Development of WordBased Text Compression Algorithm for Indonesian Language Document
Development of WordBased Text Compression Algorithm for Indonesian Language Document
Author : ARDILES SINAGA; HERTOG NUGROHO; ADIWIJAYA Published on : ICoICT 2015
Abstract
“Information technology is growing very rapidly, in particular for data handling. Data is a valuable asset for everyone, especially for larger companies with branches in
several places. Data transmission from headquarters to branch offices make the company must provides good tools to do it. These companies also need tools that can be used to compress data to reduce their size.
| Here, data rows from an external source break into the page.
1. WCo2 in C2/m: WC density of states within about 0.2 eV of the Fermi level 1.098 states/eV per atom
2. Nb in Im-3m: LDA+SOC density of states within about 0.2 eV of the Fermi level 1.509 states/eV per atom, mean Fermi velocity 5.653 10⁵ m/s
3. Nb5Te4 in I4/m, (001) plane strained biaxially by +0.5%: r2SCAN volume 22.3 Å³ per atom [experimental value: unstrained Nb5Te4 (I4/m): volume 21.63 Å³/atom (diffraction)]
4. InPtAu6 in I4/mmm: PBEsol formation energy -0.10 eV per atom
5. alpha-Mg2C3: r2SCAN+rVV10 onset of strong absorption (10 per μm) 3.264 eV, reflectance at 589 nm 20.74 %, refractive index at 589 nm 2.673, extinction coefficient at 589 nm 0.000, refractive index at 193 nm 1.223, extinction coefficient at 193 nm 0.884
6. In2Te in Fmm2: r2SCAN density of states within about 0.2 eV of the Fermi level 0.286 states/eV per atom, mean Fermi velocity 6.974 10⁵ m/s
7. Nb2MoGe2 in P4/mbm: PBEsol volume 15.9 Å³ per atom
8. NiCN2 in P6_3/mmc: vdW-DF-cx (remark: not the ground state; doubtful) density of states within about 0.2 eV of the Fermi level 0.363 states/eV per atom
9. Ni7Ge in P-6m2, (0001) plane strained biaxially by +2.4%: rVV10 volume 11.7 Å³ per atom
10. SbInO3 in Pnma: sX-LDA calculated band gap 2.64 eV
11. PbCdSe2 in Pmmn: r2SCAN+rVV10 (remark: without LO-TO splitting) highest zone-center phonon frequency 203 cm⁻¹
12. Y2Zn2Cu in C2/m: r2SCAN volume 20.5 Å³ per atom
13. Zr4PtGa in I422: PET-OMAD-S (machine-learned potential) elastic constant C44 34.40 GPa, Poisson's ratio (Hill average) 0.427, longitudinal speed of sound in a polycrystal 3.963 km/s, transverse speed of sound in a polycrystal 1.417 km/s, elastic Debye temperature 177.8 K
14. Co2Ni2AgAl5 in P2/m: LAK density of states within about 0.2 eV of the Fermi level 0.448 states/eV per atom
15. LaIrAs in I41md, -4.5% uniaxial strain along [100]: LAK (remark: doubtful: the average over energy may be far from the value at the Fermi level itself, and can even change the other way) density of states within about 0.2 eV of the Fermi level 0.493 states/eV per atom
16. NiIr2Se4 in C2/m, -0.8% uniaxial strain parallel to [001]: r2SCAN volume 18.2 Å³ per atom
17. InTeBr in C2/m, lattice fixed to that of RhTeBr: rev-vdW-DF2 density of states within about 0.2 eV of the Fermi level 0.173 states/eV per atom
18. MgMn5Se6 in P-62m: r2SCAN (remark: doubtful: two programs disagree under PBEsol) formation energy -0.94 eV per atom
19. NaCl-type ZnS: BEEF-vdW density of states within about 0.2 eV of the Fermi level 0.234 states/eV per atom, mean Fermi velocity 3.090 10⁵ m/s
20. K3TaSeTe3 in Cm, ordered, space group Cm, 44% unlike pairs: PBEsol calculated band gap 1.33 eV
21. PtN2 in Pa-3, (001) plane strained biaxially by -0.8%: HSE06 calculated band gap 2.76 eV
22. MgCdS2 in P3m1, +1% biaxial strain in the (10-10) plane: MS1 hole mass (harmonic mean over directions) 0.605 m_e, energy relative to the unstrained cell 1.107 meV/atom, mean in-plane stress, positive in tension 0.873 GPa
23. BiAlCl6 in R-3: WC calculated band gap 3.08 eV
24. Li2SiS3 in Cmc2_1: HSE06 volume 19.5 Å³ per atom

The main idea of the word-based encoding is to extract each word of the source text, then it is checked whether containing capital letters or not. After that, it is checked if there is a symbol or number. The particle will be separated from the basic word using stemming algorithm. Symbols, numbers and affixes will be indexed in the basic dictionary. The basic word will also be checked whether it exists in the basic dictionary or not. If there is not a match, then the word will be stored in the supplement dictionary. The experiment was conducted on the text file with the size from about 10K bytes up to 500K bytes with 16-bits length codewords. The result shows that the compression ratio of the proposed method is comparable with the previous ones, while its processing time is much better than the Reversed Sequence of Characters on LZW method.”